Commentary: Can Religious Figures be Trained?

The Reincarnated Living Buddha Training Class recently held a graduation ceremony in hinterland in China.

The training included Buddhist rituals and theories, regulations of nation and religions, current affairs, visits to revolution sites of Chinese and former residences of Mao Zedong and other leaders of elder generations, etc., and learning about the history of Chinese People's War of Liberation.      

Reports of the graduation of the training caused some questions on the Internet. Some readers commented that the Reincarnated Living Buddhas are religious affairs and should not be intervened by politics. Others were worried that the training classes held by the Atheist Communist Party would not help the Living Buddhas' religious faith.      
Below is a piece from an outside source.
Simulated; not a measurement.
{"formula": "EuYbI4", "space_group": "P2/m", "property": "orbital make-up of the electronic states", "method": {"name": "r²SCAN+rVV10, with Löwdin's projections of the states", "program": "our DFT code", "known_error": "In our tests on 61 crystals, our DFT code and VASP agreed within 0.05 eV on a centre and 1 point on a share nine times in ten, but another choice of orbitals often changes a share by 10 to 60% of itself, and typically moves a centre by 0.1 eV, or by 0.3 for an early metal's d and 0.7 for a metal's p."}, "notes": ["Our DFT code projects the states on free atoms' orbitals, made orthogonal by Löwdin's method, and our own script averages over energy, so counts and shares are approximate.", "A shell's centre is the mean energy of the middle 80% of its filled states, over all its element's atoms, and its marks are the means around their 10% and 90% points. Its count includes its share of the bonds, so a formally empty shell has one too.", "The shares of the highest filled and the lowest empty state are means over any states that are degenerate with them. Those within 0.3 eV can differ, since a flatter band nearby can outweigh that state.", "The rest of the states lies in shells that aren't named, such as most elements' outer s, or in no orbital, as between the atoms. Most metals' empty p shells aren't projected on, so their neighbours' counts and shares take in part of that weight.", "The d shells of Eu and Yb are wide enough to take in part of the neighbours' states, so their weight in the filled states can be too high.", "The remaining notes are on the crystal's structure and ground state.", "r²SCAN can make the volume of a compound of divalent Eu 5% too small. r²SCAN binds trivalent Yb too weakly, by about 0.6 eV for each Yb atom beyond its usual error, and divalent YbCl₂ by 0.4, in our tests against measurement.", "r²SCAN puts europium's and ytterbium's filled 4f states too high, so the real gap may be much wider than r²SCAN's.", "The ground state's two gaps alone don't show whether spin–orbit coupling has inverted the bands.", "With spin–orbit coupling a gap in r²SCAN+rVV10 is usually too narrow, unless the bands are inverted, so it needn't be nearer the real one than the gap without.", "r²SCAN+rVV10 can choose the wrong magnetic order, or give one to a crystal that really has none."], "caution": "The crystal's structure or ground state is in some doubt; see the notes after the results.", "values": {"filled_shells": {"Eu 5d": {"electrons_per_atom": 1.3, "centre_eV": null, "lower_mark_eV": null, "upper_mark_eV": -3.5}, "Eu 4f": {"electrons_per_atom": 7.0, "centre_eV": -0.53, "lower_mark_eV": -0.6, "upper_mark_eV": -0.5}, "Yb 5d": {"electrons_per_atom": 1.5, "centre_eV": null, "lower_mark_eV": null, "upper_mark_eV": -3.8}, "Yb 4f": {"electrons_per_atom": 13.9, "centre_eV": -0.08, "lower_mark_eV": -0.1, "upper_mark_eV": 0.0}, "I 5p": {"electrons_per_atom": 5.2, "centre_eV": -4.3, "lower_mark_eV": -5.3, "upper_mark_eV": -3.6}}, "shares_within_0.3_eV_of_the_valence_band_top_percent": {"Yb 4f": 99}, "shares_within_0.3_eV_of_the_conduction_band_bottom_percent": {"Eu 5d": 60, "Yb 5d": 23, "I 5p": 7, "Yb 4f": 1, "the rest": 9}, "shares_of_the_highest_filled_state_percent": {"Yb 4f": 98, "I 5p": 2, "Eu 4f": 1}, "shares_of_the_lowest_empty_state_percent": {"Eu 5d": 52, "Yb 5d": 33, "I 5p": 5, "the rest": 10}, "other_spins_edge_below_the_valence_band_top_eV": 0.01, "other_spins_edge_above_the_conduction_band_bottom_eV": 0.3, "top_and_bottom_have_opposite_spins": false}, "structure": {"cell": {"a": 6.988, "b": 4.508, "c": 7.852, "beta": 90.2}, "sites": [["Eu", "1a", 0, 0, 0], ["Yb", "1f", 0, 0.5, 0.5], ["I", "2m", 0.2543, 0, 0.3437], ["I", "2n", 0.2618, 0.5, 0.8225]], "relaxed_in": "r²SCAN+rVV10", "starting_structure": "a calculated one from the Open Quantum Materials Database"}, "ground_state": {"method": "r²SCAN+rVV10", "program": "our DFT code", "energy_above_hull_meV_per_atom": 8, "magnetic_order": "ferromagnetic", "kind_of_order_is_decided_in_this_method": false}, "notes_on_the_results": {"notes": ["Part of Eu 5d lies far down, among the s bands, which pull its lower mark down to −14.4 eV, and can pull its centre too, which comes out at −5.83 eV, so neither is given as a value.", "Part of Yb 5d lies far down, among the s bands, which pull its lower mark down to −14.4 eV, and can pull its centre too, which comes out at −6.66 eV, so neither is given as a value.", "Energies are from the valence-band top, and states are counted down to −12 eV, or −17 for Eu 5d, Yb 5d and I 5p. A shell may have gaps between its marks, so its centre is a mean and needn't be a level. Weight in a distant band can pull a mark far out, and the centre too.", "These states are calculated without spin–orbit coupling, which would split Eu 4f, I 5p and Yb 4f, and could mix or swap the make-up of the band edges.", "The remaining notes are on the crystal's structure and ground state.", "The magnetic order is undecided, since the lowest states are too close to rank with confidence.", "The gap depends on the order: in r²SCAN+rVV10 and on the same k-points, another state, with opposed spins and no net moment, has a gap that is 0.05 eV wider."]}, "run_times": {"this_property": ["Our DFT code, r²SCAN+rVV10 single point with density of states (6 atoms, 140 k-points, 672-point k-mesh for the density of states, spin-polarised): 80 s on 16 vCPUs (Intel Xeon)."]}}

As Chinese citizens, learning more about this period in Chinese history would help to understand more deeply the constitution and fulfill one's constitutional duty, said Zhu Weiqun, head of the Commission of Ethnic and Religious Affairs of the National Committee of the Chinese People's Political Consultative Conference (CPPCC).     

Tibetan Buddhist figures, including Living Buddhas, are Chinese citizens, and such trainings and visits can help with their understanding of Chinese history, the modern society, and its laws and regulations. If they were denied citizen status because of their religious roles, or if they were not allowed visits or training to better understand the history of their country's constitution, then it would interfere with the fulfillment of their legal duty.             

As to whether "politics" affected "religion" and interfered with the Living Buddhas' faith, Zhu said no Living Buddha has ever become an Atheist after attending the training.       

Tibetan Buddhism plays a critical role in the lives of Tibetans. China carries out the policy of "freedom of religious belief". In Tibet, the legitimate religious life of broad masses of religion believers is protected by the Constitution and the law. Religion is still influential in Tibetan society.

Tibetan households have Buddhist shrines and prayer rooms. People read Sutras and pray, light butter lamps, bow and kowtow to the Buddha, and make donations at monasteries, etc., none of which is interfered by anyone.   

Some foreign separatist forces have attempted to disturb the Tibetan region taking Tibetan Buddhism as a tool so as to fracture China. Many religious figures' participated those riots and disturbances, including the March 14th riot in 2008.

Zhu believes that appropriate guidance for these religious figures would help with the progress of Tibetan Buddhism, as well as the progress of China and all Chinese citizens.         

Regarding some media reports claiming that all students in the training program had to offer the Khada scarf to a portrait of Chairman Mao, China Tibet Online interviewed someone present at the training.

He recalled that at the time, the Living Buddhas had visited some revolutionary sites, including Mt. Jingang, and saw the challenges Chairman Mao and other Chinese Communist Party leaders overcame to liberate China.

The Living Buddhas were touched by how their sacrifices to build the lives of the citizens today and improved the lives of Tibetan residents, so they decided to offer the Khada.

It was an expression of personal emotion and not planned by the training organizers.